Audiences may recognize Raúl Castillo as Richie in Looking, HBO's naptime dramedy about the love lives of gay men in San Francisco. Offscreen, though, the Mexican-American Texas native has had a fruitful career as a stage actor and playwright, recently starring in Death and the Maiden at Victory Gardens and giving a raw, exhilarating lead performance in Cándido Tirado’s Fish Men for Teatro Vista, which now stages the premiere of his new play. An exceptional cast and director Ricardo Gutierrez bring out the most exciting elements of Castillo's immigration parable, but the script leaves little to be done about some critically momentum-busting trappings.

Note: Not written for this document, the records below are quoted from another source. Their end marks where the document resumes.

Computed values

1. gallium vanadate (GaVO$_{4}$) (Cmmm, No. 65): PET-OMAD-S (machine-learned potential) lowest optical phonon at the zone centre (negative if imaginary) -353.1 cm⁻¹
2. ordered Hf$_{0.25}$Zr$_{0.75}$S$_{2}$ (Amm2, No. 38): SevenNet-0 (machine-learned potential) shear modulus (Hill average) 19.37 GPa, Young's modulus (Hill average) 55.05 GPa
3. scandium tantalate (ScTaO$_{4}$) (Pnc2, No. 30), under uniaxial strain of -0.8% in the [001] direction: DFT-LDA calculated smallest direct gap 3.507 eV
4. orthorhombic NbPO5 (Pnma), +2% uniaxial strain along [100], other dimensions held: DFT (PBEsol) mean distance to the nearest neighbour 1.643 Å, shortest distance from P to its first shell of neighbours 1.533 Å, longest distance from P to its first shell of neighbours 1.552 Å
5. Cu$_{5}$In$_{3}$O$_{4}$ (C2, No. 5), biaxially strained by +2.25% in the (100) plane: PBE+U (remark: doubtful: the gap is so narrow that the bands may be crossed or inverted) calculated smallest direct gap 0.219 eV
6. ordered ScIn$_{0.5}$Ga$_{0.5}$O$_{3}$ (P$\bar{6}$m2, No. 187): DFT (PBEsol) volume 11.9 Å³ per atom
7. ZnCd$_{6}$STe$_{6}$ (Cm, No. 8), biaxially strained by +1% in the (100) plane: Stillinger-Weber (force field) volume 32.1 Å³ per atom
8. VHf$_{7}$ (P$\bar{6}$m2, No. 187): BLYP (remark: doubtful: it includes the strain energy of another functional's geometry) energy of formation 0.13 eV per atom
9. ordered In$_{0.75}$Ga$_{0.25}$N (Pm, No. 6), under uniaxial strain of +0.8% in the [010] direction: DFT (PBEsol) lattice constant a 5.577 Å, lattice constant b 3.467 Å, lattice constant c 5.972 Å, density 6.761 g/cm³, mean distance to the nearest neighbour 2.051 Å, shortest distance from In to its first shell of neighbours 2.123 Å
10. cuprous selenide (Cu$_{2}$Se) (Pn$\bar{3}$m, No. 224), under 3 GPa pressure: DFT (r2SCAN) mean electron mass 0.25 electron masses
11. ordered Si$_{0.5}$Ge$_{0.5}$ (Cm, No. 8), under uniaxial strain of +1.2% in the [010] direction: CHGNet 0.3.0 (machine-learned potential) energy relative to the unstrained cell 0.301 meV/atom, uniaxial stress, positive in tension 0.339 GPa
12. HgCu$_{4}$Zr$_{4}$Ge (Cmmm, No. 65), biaxially strained by -1% in the (010) plane: DFT (PBEsol) longest distance from Zr to its first shell of neighbours 3.267 Å, strain normal to the (010) plane 0.924 %
13. Mn$_{4}$Mg$_{3}$O$_{7}$ (Immm, No. 71): DFT (PBEsol) density of states within about 0.4 eV of the Fermi level 0.278 states/eV per atom, spin polarisation near the Fermi level 13.57 %, largest spin moment on one atom 4.226 μB
14. Zn6SSe4Te (P3m1): DFT (PBE) lowest optical phonon at the zone centre (negative if imaginary) 30.22 cm⁻¹
15. NiCoW$_{8}$Si$_{2}$ (P422, No. 89), biaxially strained by -4.5% in the (001) plane: DFT (PBEsol) strain normal to the (001) plane 4.247 %
16. Ta2NbV3N6 (P-6), +2% biaxial strain in the (0001) plane: DFT (r2SCAN) energy relative to the unstrained cell 16.94 meV/atom, mean in-plane stress, positive in tension 12.97 GPa
17. Rh$_{6}$ScC$_{2}$S$_{2}$ (Pm, No. 6), biaxially strained by +3% in the (100) plane: DFT (PBEsol) density of states within about 0.4 eV of the Fermi level 0.540 states/eV per atom, energy relative to the unstrained cell 8.220 meV/atom, mean in-plane stress, positive in tension 2.324 GPa
18. RbCsTeI$_{6}$ (F$\bar{4}$3m, No. 216), +4.5% strain along the [001] axis, no transverse cell relaxation: SCAN mean electron mass 0.28 electron masses
19. cobalt mononitride (CoN) (F$\bar{4}$3m, No. 216), under uniaxial strain of -1.2% in the [111] direction: DFT (PBE) density of states within about 0.2 eV of the Fermi level 0.741 states/eV per atom, mean Fermi velocity 4.884 10⁵ m/s, energy relative to the unstrained cell 0.704 meV/atom, uniaxial stress, positive in tension -2.071 GPa
20. InCu$_{2}$ScO$_{4}$ (P2/m, No. 10): DFT (PBE) static permittivity 12.0
21. WMoC (R3m): PET-MAD-S 1.6 (machine-learned potential) lowest optical phonon at the zone centre (negative if imaginary) 118.9 cm⁻¹
22. ReMoS2Se2 (P3m1): DFT (PBE) calculated band gap 0.00 eV
23. full-Heusler Pd$_{2}$LiGe: DFT (PBEsol) energy of formation -0.61 eV per atom
24. Co3Ir (Pmm2): DFT (PBEsol) net moment 1.18 μB per atom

In the middle of the night, a wounded undocumented immigrant named Amparo (Ayssette Muñoz) flees from gunshots and breaks into Jesse's (Sandra Marquez) rural Texas trailer home. After a standoff, Jesse takes pity and agrees to hide the young woman from her son, Woody (Tommy Rivera-Vega), his new L.A. flame Kristen (Bryce Gangel), and a sexually aggressive, socially tone-deaf border agent (a perfectly dominating, creepy James D. Farruggio).
Muñoz is particularly compelling and conveys affecting vulnerability and determination; without a shared language to communicate, every nuance takes on a subtlety not seen elsewhere in the metaphor-packed show. Rivera-Vega is similarly charismatic, but Castillo's heavy-handed theater-speak dialogue robs the story of its authenticity. Rather than, say, observing two characters from disparate cultures bond over Xbox Live, Castillo bluntly shoehorns in an unnatural monologue about technology. Even the richest performances can't make allusions to "jackals" and repetitive bits of magical realism seem natural.
Teatro Vista at Victory Gardens Biograph Theater. By Raúl Castillo. Directed by Ricardo Gutierrez. With ensemble cast. Running time: 1hr 30mins; no intermission.